When Ignatius sent Francis Xavier to the Indies, he spurred him on with “Go and set the world on fire.” Ignatius had set him afire with God right from his days with Francis in Paris. That fire had been simmering within Francis only eager to sparkle and kindle other fires. Right from his embarking in Lisbon for the Indies he was on call, ministering to those on board. He spread the gospel not only to the coastlands of the peninsular India, but beyond – to Indonesia and Japan. The gospel-fire within him would not let him take a respite. His frontier ministry got cut short on Sancian Island overlooking China when God took him home.
Francis Xavier is one of the many who have made voyages to different parts of the globe, be it China or Philippines, North & South America or Africa. When they left their homeland and families, they left for good, intending never to return, and made the places they went to their homes and the people they lived with their families. They have shed their sweat and blood, laid down their lives having toiled to enkindle the good news of love and dignity to human beings around them. And today, we are graced to have the mortal remains of many interred in our land.
Pope Leo XIII (1878-1903) had said, ‘India, your sons shall be your salvation.’ (Filii tui saluti tibi). Today Indian Christians are functioning as messengers of the Good News not only in different parts of India, but also in many countries round the world.
Discernment is a key-word in the Ignatian lingo. In the initial years of the Society, human development through education seemed the need of the hour. And hence, religious and secular education took the centre stage in the Jesuit apostolates round the world. Over the centuries, the Jesuit educational apostolate has bloomed into many universities in countries the world over, specialising in diverse fields. And these universities are known for quality education. Commendable, indeed.
Discernment always needs to be ongoing.

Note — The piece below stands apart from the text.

DFT results

With LDA, we obtain for fluorite hafnium oxide a cell volume per atom of 10.2 Å^3/atom. Experimentally, HfO2 (Fm-3m) has a volume of 11.15 Å³/atom (diffraction).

That is Ignatian – pondering and responding to the need of the place, the people and the hour. In our country, though the educational apostolate takes a lion’s share of the Jesuit personnel, we do have other apostolates such as pastoral, spiritual, social-justice, ecology, refugee-service, health-services, human development etc. All these are diversified ministries evolved from the contextual exigencies.
Ongoing discernment requires that we assess our apostolates with the Kingdom perspectives and priorities, periodically or as needed, to be attentive to the call of the Spirit and need of the hour. This attentiveness implies an open mind, and courage to take bold steps. Such openness of mind and sensitivity to the Spirit may, at times, beckon us to wind up some apostolates that may be redundant, or venture into new areas or initiatives that need our presence and attention.
The Society of Jesus has been known for pioneering efforts – whether it was Francis Xavier venturing out to the unknown Indies, eventually wanting to reach the wisdom-minds of China, or Matteo Ricci and Johann Adam Schall von Bell who tried to dialogue with the Chinese literati, men who were educated in Confucianism and the Chinese classics, or the Jesuits who reached the Guarani tribes in the unreachable jungles of Paraguay, or Robert de Nobili, or John de Brito who tried to reach the intelligentsia in what today is Tamil Nadu, India.
The call to frontier ministry today, therefore, assumes two major factors for us Jesuits:
One: to be fired within with love for Christ whose face is seen in the faces of people we are sent to minister. This presumes a Jesuit’s daily contact with Christ in the Eucharist and in one’s personal prayer.
Two: personal and communitarian dialogue and discernment for apostolate, taking into focus: the needs of the people, place and the hour. This sounds like the Jesuit adage: ‘Read the signs of the times.’ Be attuned.